In young scientist Mara Lux’s life, practically everything revolves around sleep. She lives in London, and is a leading scholar in the field – but has herself been tortured by insomnia for years. She’s scared of her dreams, because they have an uncanny habit of blurring with reality. Which is particularly tough for Mara, because she’s nothing if not rational, and likes to be in control.

Mara’s parents died a long time ago, and she hardly ever visits Germany, so she’s surprised when she learns from a notary that someone wants to give her a big, old villa as a gift – anonymously. Mara thinks it must be a case of mistaken identity. Still, she’s curious, and decides to check it out. When she arrives in the small town she’s never heard of, she discovers that the place has somehow been in her dreams all along…

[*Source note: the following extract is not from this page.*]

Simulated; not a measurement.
{"formula": "CuRuF7", "space_group": "Imma", "property": "Mössbauer parameters", "of": {"nucleus": "99Ru"}, "method": {"name": "r²SCAN", "program": "dft", "known_error": "In our tests its isomer shifts missed 11 measured ones by 0.06 mm/s on average, of a range of 1.9."}, "notes": ["The parameters are for atoms at rest. Velocities are for the γ ray of 89.4 keV. They are calculated without the U, on the structure and in the magnetic order that r²SCAN+U gave. The coupling is eQVzz, for the excited level's tabulated quadrupole moment Q of +231 mb (Stone, IAEA, INDC(NDS)-0833, 2021).", "The hyperfine field rests on the calculated magnetic order, leaves out its orbital and dipolar parts, which can be as large, and isn't given as a value. In our tests on two oxides, with parallel spins, it was 0.9 and 2.9 times the measured one.", "The isomer shift is against Ru metal, from the density at the nucleus by a straight line that is fitted to the measured shifts of 11 sites. Four of those are complex ions, which we calculated in salts of our own choice. We haven't compared this nucleus's calculated couplings with measured ones.", "The gradients are those of the magnetic state, whose order, uneven filling of the orbitals or slight distortion can give a site a gradient or an asymmetry that the structure's symmetry forbids.", "The gradient at Ru depends on how its open d shell is filled, which spin–orbit coupling, left out here, can change. In our tests on four salts of Fe with nearly degenerate d orbitals, the splittings were mostly 1.6 to 3 times too large.", "The remaining notes are on the crystal's structure and ground state.", "r²SCAN+U can choose the wrong magnetic order, or give one to a crystal that really has none.", "Where Cu is beyond divalent, the gap and the moments can be false: r²SCAN with a U gave both to LaCuO₃, whose films are paramagnetic metals (Wang et al., arXiv:2504.07369, 2025)."], "caution": "The crystal's structure or ground state is in some doubt; see the notes after the results.", "values": {"sites": {"Ru": {"isomer_shift_mm_per_s": 0.03, "quadrupole_coupling_mm_per_s": -0.79, "Vzz_1e21_V_per_m2": -10.2, "asymmetry": 0.11, "Vzz_axis": "towards a neighbouring F", "contact_hyperfine_field_T": null}}}, "structure": {"cell": {"a": 7.017, "b": 11.139, "c": 6.843}, "sites": [["Cu", "4c", 0.25, 0.25, 0.25], ["Ru", "4a", 0, 0, 0], ["F", "4e", 0, 0.25, 0.3364], ["F", "8h", 0, 0.0301, 0.7356], ["F", "16j", 0.1885, 0.1186, 0.0372]], "relaxed_in": "r²SCAN+U (U = 3 eV on Cu)", "starting_structure": "a guess, made by putting other elements into another crystal's structure, and relaxing or resizing it with learned potentials"}, "ground_state": {"method": "r²SCAN+U", "program": "dft", "energy_above_hull_meV_per_atom": 0, "magnetic_order": "antiferromagnetic"}, "notes_on_the_results": {"notes": ["At Ru the calculation gives a contact hyperfine field of size 56.2 T.", "By Löwdin's projections, Ru's d orbitals hold 5.58 electrons, and dxy + dx²−y² − (dxz + dyz)/2 − dz² is −0.06, with z along the axis of Vzz. These counts move charge from anions to cations, so they compare only between sites with like neighbours, and to about 0.03 electron. A positive imbalance makes Vzz more positive, but uneven p orbitals, which aren't counted, often outweigh it.", "The remaining notes are on the crystal's structure and ground state.", "The electrons with a U may settle in several states, and this is the lowest that a search found in this cell.", "The crystal has moments on Ru, which has no U, and in our tests on such compounds the gap in r²SCAN+U was typically a third of HSE06's.", "The ground state leaves out spin–orbit coupling, which is strong on Ru, and can change or remove the moments, and with them the order and any gap."]}, "run_times": {"this_property": ["r²SCAN single point, 3 runs (18 atoms, spin-polarised): from 20 s (32 k-points) to 49 s (144 k-points) on 16 vCPUs (AMD EPYC), summing to 1.9 min.", "r²SCAN single point with electric field gradients (18 atoms, 144 k-points, spin-polarised): 41 s on 16 vCPUs (AMD EPYC).", "Together these used 42 vCPU-minutes."]}}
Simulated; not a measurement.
{"formula": "CsB9H14", "space_group": "P-1", "property": "Seebeck coefficient against doping and temperature", "of": {"carriers": "holes"}, "method": {"name": "Boltzmann equation at a constant relaxation time, on HSE06's bands with spin–orbit coupling, as our own script fitted them to its levels and r²SCAN's", "program": "The DFT code and BoltzTraP2 26.3.1", "known_error": "In our only tests with gaps over 1 eV in r²SCAN, on three oxides and TiCoSb, whose gaps reach 2.2 eV, it fell short of all 14 measured coefficients, typically by a third."}, "notes": ["BoltzTraP2 interpolated the bands from 129 k-points that symmetry leaves distinct, and misses further points near the edges by about 1 meV.", "Each mass is that of one parabolic band with as many holes and the same conductivity or Seebeck coefficient.", "While one sign of carrier conducts, the coefficient depends on how the relaxation time changes with energy, and not on its length. The second set of values has scattering in proportion to the density of states, which in doped crystals missed measurements by more, nearly always falling short, and sometimes had the wrong sign.", "The highest power factor is sought among the dopings of 10¹⁷ to 10²¹ per cm³ that give the coefficient the carriers' own sign, and leave the Fermi level within 0.5 eV of the gap.", "Doping only moves the Fermi level in the static crystal's bands, which is crude at 10²¹ per cm³. Phonon drag and polarons are left out, and whether the crystal can be so doped or so heated isn't calculated.", "The remaining notes are on the crystal's structure and ground state.", "The gap in r²SCAN is typically 20 to 30% too narrow, by our tests."], "caution": "Some of these results are doubtful; see the notes after them.", "values": {"net_doping_per_cm3": [1e+18, 1e+19, 1e+20, 1e+21], "seebeck_coefficient_microvolt_per_K": {"300 K": [741, 543, 344, 146], "600 K": [770, 572, 372, 167], "900 K": [776, 578, 379, 172]}, "seebeck_coefficient_with_scattering_by_density_of_states_microvolt_per_K": {"300 K": [724, 525, 328, 138], "600 K": [772, 574, 375, 174], "900 K": [783, 585, 386, 181]}, "seebeck_coefficient_by_axis_microvolt_per_K": {"best conducting": {"300 K": [745, 546, 348, 147], "600 K": [770, 571, 372, 166], "900 K": [775, 576, 377, 170]}, "second": {"300 K": [750, 551, 353, 155], "600 K": [781, 583, 384, 180], "900 K": [787, 589, 390, 184]}, "third": {"300 K": [676, 478, 279, 83], "600 K": [733, 534, 336, 135], "900 K": [754, 556, 357, 153]}}, "conductivity_over_relaxation_time_1e18_per_ohm_m_s": {"300 K": [0.0028, 0.028, 0.28, 2.5], "600 K": [0.0019, 0.019, 0.19, 1.7], "900 K": [0.0014, 0.014, 0.14, 1.3]}, "conductivity_over_relaxation_time_by_axis_1e18_per_ohm_m_s": {"best conducting": {"300 K": [0.0066, 0.066, 0.65, 5.9], "600 K": [0.0045, 0.045, 0.45, 4.1], "900 K": [0.0034, 0.034, 0.33, 3.0]}, "second": {"300 K": [0.0013, 0.013, 0.13, 1.2], "600 K": [0.00099, 0.0098, 0.098, 0.9], "900 K": [0.00077, 0.0077, 0.077, 0.71]}, "third": {"300 K": [0.00054, 0.0054, 0.051, 0.32], "600 K": [0.00024, 0.0024, 0.024, 0.19], "900 K": [0.00016, 0.0016, 0.015, 0.13]}}, "fermi_level_below_the_valence_band_top_eV": {"300 K": [-0.17, -0.12, -0.05, 0.02], "600 K": [-0.39, -0.27, -0.15, -0.02], "900 K": [-0.62, -0.44, -0.26, -0.07]}, "conductivity_mass_in_electron_masses": {"300 K": [10, 10, 10, 11], "600 K": [15, 15, 15, 16], "900 K": [20, 20, 20, 22]}, "seebeck_mass_in_electron_masses": {"300 K": [6.8, 6.8, 6.7, 5.9], "600 K": [4.3, 4.3, 4.2, 3.6], "900 K": [3.0, 3.0, 2.9, 2.5]}, "highest_power_factor_over_relaxation_time_1e10_W_per_m_K2_s": {"300 K": 5.6, "600 K": 5.0, "900 K": 3.9}, "doping_at_that_power_factor_per_cm3": {"300 K": 6e+20, "600 K": 7e+20, "900 K": 7e+20}, "seebeck_coefficient_at_that_power_factor_microvolt_per_K": {"300 K": 186, "600 K": 199, "900 K": 204}, "gap_of_these_bands_eV": 4.72}, "structure": {"cell": {"a": 5.717, "b": 8.786, "c": 9.808, "alpha": 87.53, "beta": 83.55, "gamma": 81.73}, "sites": [["Cs", "2i", 0.0887, 0.2814, 0.2844], ["B", "2i", 0.1127, 0.1405, 0.7712], ["B", "2i", 0.1391, 0.3148, 0.8521], ["B", "2i", 0.177, 0.3044, 0.6691], ["B", "2i", 0.2571, 0.1292, 0.9183], ["B", "2i", 0.2838, 0.1142, 0.6148], ["B", "2i", 0.3508, 0.9951, 0.7698], ["B", "2i", 0.3819, 0.3851, 0.7531], ["B", "2i", 0.4062, 0.296, 0.9179], ["B", "2i", 0.4655, 0.2757, 0.5813], ["H", "2i", 0.0305, 0.6058, 0.0946], ["H", "2i", 0.0782, 0.9013, 0.2215], ["H", "2i", 0.1806, 0.0809, 1.0268], ["H", "2i", 0.0342, 0.3855, 0.6084], ["H", "2i", 0.199, 0.0683, 0.5213], ["H", "2i", 0.2959, 0.8679, 0.785], ["H", "2i", 0.3385, 0.7318, 0.3821], ["H", "2i", 0.4505, 0.3592, 0.0145], ["H", "2i", 0.4166, 0.5158, 0.7409], ["H", "2i", 0.4303, 0.688, 0.1827], ["H", "2i", 0.4604, 0.3369, 0.4699], ["H", "2i", 0.4401, 0.0028, 0.2321], ["H", "2i", 0.5081, 0.1192, 0.5806], ["H", "2i", 0.482, 0.1473, 0.9281]], "relaxed_in": "r²SCAN", "starting_structure": "a measured one from the Crystallography Open Database"}, "ground_state": {"method": "r²SCAN", "program": "dft", "energy_above_hull_meV_per_atom": 71, "magnetic_order": "none"}, "notes_on_the_results": {"notes": ["The holes are so heavy that they may hop rather than move in bands, which the calculation assumes.", "The bands are r²SCAN's, corrected by a fit to HSE06's own levels at 43 k-points. Near the edges the fit misses a point that is left out of it by about 2 meV, on average.", "The bands have a gap of 4.72 eV, against a gap of 4.06 eV in r²SCAN with spin–orbit coupling.", "Within 0.3 eV of their top, the valence bands have maxima at the zone-boundary point k = (0.5, 0, 0.5) (one valley) and at the zone-boundary point k = (0.5, 0, 0.5) (one valley, 0.04 eV lower). Here k is in the reciprocal axes of the conventional cell. Valleys with a barrier of under 15 meV between them count as one.", "The values without an axis are for grains of all orientations side by side. In so low a symmetry the axes are the conductivity's principal ones, which are found anew at each doping and temperature. It can conduct under 5% as well along the third as it does at best, so the coefficient there is of little use."]}, "run_times": {"this_property": ["r²SCAN+SOC single point with band energies, 3 runs (48 atoms, 24 k-points): from 19 s (bands at 6 k-points) to 94 s (bands at 132 k-points) on 16 vCPUs (AMD EPYC), summing to 2.6 min.", "Gaussian-process model of a hybrid's correction to the bands, 3 runs: 1 s each on 4 vCPUs (Intel Xeon), summing to 3 s.", "HSE06+SOC single point with band energies, 2 runs (48 atoms, 8 k-points, light settings): 2.5 min (bands at 21 k-points) and 2.6 min (bands at 16 k-points) on 16 vCPUs (AMD EPYC).", "BoltzTraP2, band interpolation and Boltzmann transport (48 atoms, 6 bands, 129 irreducible k-points): 3 s on 4 vCPUs (Intel Xeon).", "BoltzTraP2, band interpolation and search for valleys (48 atoms, 6 bands, 129 irreducible k-points): 2 s on 4 vCPUs (Intel Xeon).", "Together these used 2.1 vCPU-hours."]}}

For fans of Lauren Groff, Mariana Leky, Alex Schulman and Ewald Arenz

Melanie Raabe was born in 1981. After her studies she worked as a journalist during the day and secretly wrote books at night. The Trap was published in 2015, followed by The Truth in 2016, The Shadow in 2018, and The Woods in 2019. Her novel Die Kunst des Verschwindens (‘The Art of Disappearing’, 2022) was her first thriller. Her books have been translated into 22 languages so far, and many have been adapted for the screen.

MY NAME IS EMILIA DEL VALLE d’Isabel Allende

In this spellbinding novel from the New York Times bestselling author of A Long Petal of the Sea and The Wind Knows My Name, a young journalist comes of age in the late 1800’s and attempts to uncover the truth about her father—and herself.

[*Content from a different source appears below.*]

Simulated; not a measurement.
{"formula": "GeTe", "space_group": "R-3m", "property": "relaxed structure and formation energy", "method": {"name": "r²SCAN+rVV10", "program": "dft", "known_error": "On layered crystals in our tests, it missed measured formation enthalpies by 0.08 eV per atom and volumes by 1.9% on average. Its competing phases and elements may have used any of our builds. Put on one zero, their energies agreed within 0.13 meV per atom in nine of ten, but about one magnetic run in fifty ended in another state."}, "notes": ["A learned potential took the relaxation's first steps, and DFT finished it. No distortion of lower symmetry was looked for, except any that an order of spins or orbitals brings, so the crystal may be unstable against one.", "The values with spin–orbit coupling rest on a further run, with no atom moved. All the others leave it out.", "The hull is built from a list of measured and predicted phases of these elements, in the same method. Most of those were relaxed by a learned potential and then loosely by DFT, which in a few left the potential's cell as it was.", "The states at the Fermi level are averaged over about 0.1 eV.", "The formation energy is relative to diamond Ge and trigonal Te."], "values": {"formation_energy_eV_per_atom": -0.069, "energy_above_hull_meV_per_atom": 0, "cohesive_energy_eV_per_atom": 3.35, "band_gap_eV": 0.0, "states_at_fermi_level_per_eV_per_atom": 0.06, "unenhanced_sommerfeld_coefficient_mJ_per_K2_per_mol_of_atoms": 0.13, "density_g_per_cm3": 5.84, "volume_Å3_per_atom": 28.46, "magnetic_order": "none", "formation_energy_with_spin_orbit_eV_per_atom": -0.064, "band_gap_with_spin_orbit_eV": 0.0, "states_at_fermi_level_with_spin_orbit_per_eV_per_atom": 0.06, "dimensions_of_bonding": 2, "is_polar": false, "nearest_neighbours_Å": {"Ge–Te": 2.75}, "neighbours": {"Ge": "3 Te at 2.75 Å and 3 Ge at 2.95 Å", "Te": "3 Ge at 2.75 Å"}, "lowest_mixture_of_other_formulas": [{"formula": "Ge2Te3", "space_group": "P-31m", "share_of_atoms": 0.833, "formation_energy_eV_per_atom": -0.035, "structure_is_from": "Alexandria"}, {"formula": "Ge", "share_of_atoms": 0.167}], "energy_above_that_mixture_meV_per_atom": -39}, "measured": ["Measured on GeTe (R3m): Sommerfeld coefficient 0.66 mJ/(K²·mol of atoms) (low-temperature calorimetry).", "Measured on GeTe (distorted rock salt, R3m): band gap 0.6 eV.", "Measured on GeTe (R3m): cohesive energy 589 kJ/mol (heats of formation).", "Measured on GeTe (R3m): cohesive energy 589 kJ/mol, or 3.05 eV per atom (heats of formation).", "Measured on GeTe (rhombohedral, low-temperature, R3m): density 6.2 g/cm³ (experimental density).", "Measured on GeTe (rhombohedral, R3m): density 6.19 g/cm³.", "Measured on GeTe (R3m): density 6.2 g/cm³ (approximate).", "Measured on GeTe (R3m): formation enthalpy -49.5 kJ/mol (powder, 298 K).", "Measured on GeTe (R3m): formation enthalpy -32.64 kJ/mol, or -0.16912 eV/atom (298 K).", "Measured on GeTe (R3m): formation enthalpy -7.8 kcal/mol (298 K).", "Measured on GeTe (Fm-3m): volume 27.16 Å³/atom (diffraction).", "Measured on GeTe (Fm-3m): volume 26.81 Å³/atom (diffraction).", "Measured on GeTe (Fm-3m): volume 27.27 Å³/atom (diffraction)."], "structure": {"cell": {"a": 4.002, "c": 24.623}, "sites": [["Ge", "6c", 0, 0, 0.204], ["Te", "6c", 0, 0, 0.4024]], "relaxed_in": "r²SCAN+rVV10", "before_relaxation": {"source": "a calculated one from the Alexandria database", "space_group": "R-3m", "cell": {"a": 4.054, "c": 25.979}, "sites": [["Ge", "6c", 0, 0, 0.2031], ["Te", "6c", 0, 0, 0.4059]]}}, "notes_on_the_results": {"notes": ["Through its 3 Te, Ge shares corners with 6 Ge (Ge–Te–Ge 94°).", "The strongest bonds, judged by their lengths, form layers, and the shortest contact between those is Ge–Ge at 2.95 Å.", "Another structure of this formula, one from the Materials Project in space group R3m, lies 25 meV per atom above the crystal.", "No moments survive from a start with parallel spins.", "It has no gap, as the valence and conduction bands overlap, by at least 0.29 eV.", "With spin–orbit coupling it has no gap, as the valence and conduction bands overlap by at least 0.32 eV. Without it there is none, as they overlap by at least 0.29 eV. The two overlaps come from different k-points, so a change in them needn't all be the coupling's."]}, "run_times": {"relaxation_and_ground_state": ["The learned potential PET-MAD, first guess at the structure, which DFT may not use (4 atoms): 9 s on 4 vCPUs (Intel Xeon).", "r²SCAN+rVV10 single point, 3 runs (4 atoms): from 6 s (100 k-points, spin-polarised) to 10 s (338 k-points, spin-polarised, light settings) on 4 vCPUs (AMD EPYC), summing to 23 s.", "r²SCAN+rVV10 relaxation (4 atoms, 392 k-points, 7 steps): 14 s on 4 vCPUs (AMD EPYC).", "r²SCAN+rVV10 relaxation (4 atoms, 2,646 k-points, 5 steps): 17 s on 16 vCPUs (AMD EPYC).", "r²SCAN+rVV10 single point with band energies, 3 runs (4 atoms, 400 k-points): from 8 s (bands at 14 k-points) to 15 s (bands at 213 k-points) on 4 vCPUs (AMD EPYC), summing to 31 s.", "r²SCAN+rVV10 single point with band energies (4 atoms, 400 k-points, bands at 611 k-points): 8 s on 16 vCPUs (AMD EPYC).", "r²SCAN+rVV10 single point with density of states (4 atoms, 1,372 k-points): 16 s on 4 vCPUs (AMD EPYC).", "r²SCAN+rVV10+SOC single point with density of states (4 atoms, 1,372 k-points): 14 s on 16 vCPUs (AMD EPYC).", "r²SCAN+rVV10+SOC single point with band energies (4 atoms, 1,372 k-points, bands at 11 k-points): 11 s on 16 vCPUs (AMD EPYC).", "Together these used 20 vCPU-minutes."]}}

MY NAME IS EMILIA DEL VALLE
by Isabel Allende
Ballantine, May 2025
(via Writers House)

In San Francisco 1866, an Irish nun, abandoned following a torrid relationship with a Chilean aristocrat, gives birth to a daughter named Emilia del Valle. Raised by a loving stepfather, Emilia grows into an independent thinker and a self-sufficient young woman.

To pursue her passion for writing, she is willing to defy societal norms. At the age of sixteen, she begins to publish pulp fiction under a man’s pen name. When these fictional worlds can’t contain her sense of adventure any longer, she turns to journalism, convincing an editor at The Daily Examiner to hire her. There she is paired with another talented reporter, Eric Whelan.

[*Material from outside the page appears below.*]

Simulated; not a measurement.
{"formula": "V5Ge3", "space_group": "I4/mcm", "property": "relaxed structure and ground state", "method": {"name": "SCAN", "program": "VASP 6.6.1", "in_general": "The crystal is relaxed with density functional theory in VASP, a plane-wave PAW code, using SCAN, a meta-GGA functional, with spin. DFT starts from a learned potential's guess (PET-MAD or PET-OMat) where that lies near the starting structure, and from the starting structure too where the guess goes far. A few collinear magnetic orders are tried wherever a moment survives, and the relaxation keeps the starting symmetry unless such an order lowers it. All this is at 0 K, for perfectly ordered crystals, without zero-point energy, spin–orbit coupling, a Hubbard U or long-range dispersion forces. VASP gives the energies, forces and stresses, and our own optimiser moves the atoms and the cell, with the stress corrected for the finite cutoff."}, "values": {"volume_Å3_per_atom": 13.56, "density_g_per_cm3": 7.23, "formation_energy_eV_per_atom": -0.467, "band_gap_eV": 0.0, "magnetic_order": "antiferromagnetic", "net_spin_moment_μB_per_formula_unit": 0.0, "largest_atomic_spin_moment_μB": 0.8}, "structure": {"cell": {"a": 9.52, "c": 4.788}, "sites": [["V", "4b", 0, 0.5, 0.25], ["V", "16k", 0.0764, 0.228, 0], ["Ge", "4a", 0, 0, 0.25], ["Ge", "8h", 0.1652, 0.6652, 0]], "relaxed_in": "SCAN", "starting_structure": "a calculated one from the Materials Project", "before_relaxation": {"space_group": "I4/mcm", "cell": {"a": 9.576, "c": 4.853}, "sites": [["V", "4b", 0, 0.5, 0.25], ["V", "16k", 0.0749, 0.2286, 0], ["Ge", "4a", 0, 0, 0.25], ["Ge", "8h", 0.1664, 0.6664, 0]]}}, "notes_on_the_results": {"notes": ["Relaxed V₅Ge₃: space group I4/mcm, 16 atoms in the primitive cell, 13.56 Å³ per atom, 7.23 g/cm³", "Neighbours: V1 has 10 V (2 at 2.39 and 8 at 2.94 Å) and 4 Ge at 2.53 Å. V2 has 6 Ge at 2.51 to 2.73 Å and 9 V at 2.63 to 3.24 Å. Ge1 has 2 Ge at 2.39 Å and 8 V at 2.58 Å. Ge2 has 10 V (2 at 2.51, 4 at 2.53 and 4 at 2.73 Å).", "Formation energy: −0.467 eV per atom, from bcc V (space group Im-3m, ferromagnetic in SCAN, unlike the real metal) and Ge (space group Fd-3m).", "Magnetism: antiferromagnetic, with no net moment. Spins are opposed in all of the V2–V2 pairs at 2.63 Å and in all at 2.80 Å. The moments within atomic spheres, whose radii are about 0.4 of each atom's shortest bond and so grow with it, are V2 ±0.80 μB. DFT often gives a metal weak moments that the real one lacks, so these may not be real.", "This is the lowest state found from 63 collinear starts (five more did not converge). On the structure relaxed from parallel spins, rougher runs with fewer k-points give the states these energies in meV per magnetic atom, by the share of pairs that are opposed: this order (all of V2–V2 at 2.63 Å, all at 2.79 Å and none at 3.23 Å), −6.0; all of V1–V1 at 2.39 Å, all of V2–V2 at 2.63 Å, all at 2.79 Å and none at 3.23 Å, −4.9; all of V1–V1 at 2.39 Å, all of V2–V2 at 2.63 Å, all at 2.79 Å and none at 3.23 Å (0.2 to 0.6 μB on V), −4.1; no moments, 0. With each relaxed and with the full k-points, this state lies 7.6 meV per magnetic atom below the state without moments. The list leaves out further states, from +0.4 up. The atoms that count as magnetic here are 4/5 of the V.", "Band gap (SCAN): none, so it is a metal. The density of states at the Fermi level, averaged over about 0.1 eV, is 0.38 per eV per atom."]}, "run_times": {"this_calculation": ["VASP, SCAN single point, 3 runs (16 atoms, light settings): from 9.4 min to 20 min (both of those: 24 k-points, spin-polarised) on 4 vCPUs, summing to 41 min.", "VASP, SCAN single point, 64 runs: from 7.9 min to 4.9 h (both of those: 16 atoms, 160 k-points, spin-polarised, light settings) on 16 vCPUs, summing to 71 h.", "The learned potential PET-OMat, finite-difference Hessian to precondition DFT's relaxation, 5 runs (16 atoms): 8 to 13 s each on 4 vCPUs, summing to 52 s.", "VASP, SCAN relaxation, 2 runs (16 atoms, 4 steps): 15 min (96 k-points) and 38 min (160 k-points) on 16 vCPUs.", "VASP, SCAN relaxation, 3 runs (16 atoms, spin-polarised): from 85 min (160 k-points, 4 steps) to 2.9 h (108 k-points, 4 steps) on 32 vCPUs, summing to 6.0 h.", "VASP, SCAN single point, with its SCF unconverged, 7 runs (16 atoms, 160 k-points, spin-polarised, light settings): 3.3 to 5.9 h each on 16 vCPUs, summing to 36 h.", "VASP, check of an input that wasn't run, unfinished, 5 runs: 2 to 3 s each on 16 vCPUs, summing to 13 s.", "VASP, SCAN single point, unfinished, 3 runs (spin-polarised, light settings): from 6.0 h (32 atoms, 80 k-points) to 6.0 h (16 atoms, 160 k-points) on 16 vCPUs (AMD EPYC), summing to 18 h.", "VASP, SCAN single point with band energies (16 atoms, 320 k-points, bands at 101 k-points, spin-polarised): 41 min on 32 vCPUs (Intel Xeon).", "Together these used 2225 vCPU-hours."]}}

As she proves herself, her restlessness returns, until an opportunity arises to cover a brewing civil war in Chile. She seizes it, along with Eric, and while there, she meets her estranged father and delves into the violent confrontation in the country where her roots lie. As she and Eric discover love, the war escalates and Emilia finds herself in extreme danger, fearing for her life and questioning her identity and her destiny.

A riveting tale of self-discovery and love from one of the most masterful storytellers of our time, MY NAME IS EMILIA DEL VALLE introduces a character you will never forget.

Isabel Allende, born in Peru and raised in Chile, is a novelist, feminist, and philanthropist. She is one of the most widely read authors in the world, having sold more than eighty million copies of her twenty-eight books across forty-two languages. She is the author of several bestselling and critically acclaimed books, including The Wind Knows My Name, Violeta, A Long Petal of the Sea, The House of the Spirits, Of Love and Shadows, Eva Luna, and Paula. In addition to her work as a writer, Isabel devotes much of her time to human rights causes. She has received fifteen honorary doctorates, been inducted into the California Hall of Fame, and received the PEN Center Lifetime Achievement Award and the Anisfield-Wolf Lifetime Achievement Award. In 2014, President Barack Obama awarded her the Presidential Medal of Freedom, the nation’s highest civilian honor, and in 2018, she received the Medal for Distinguished Contribution to American Letters from the National Book Foundation.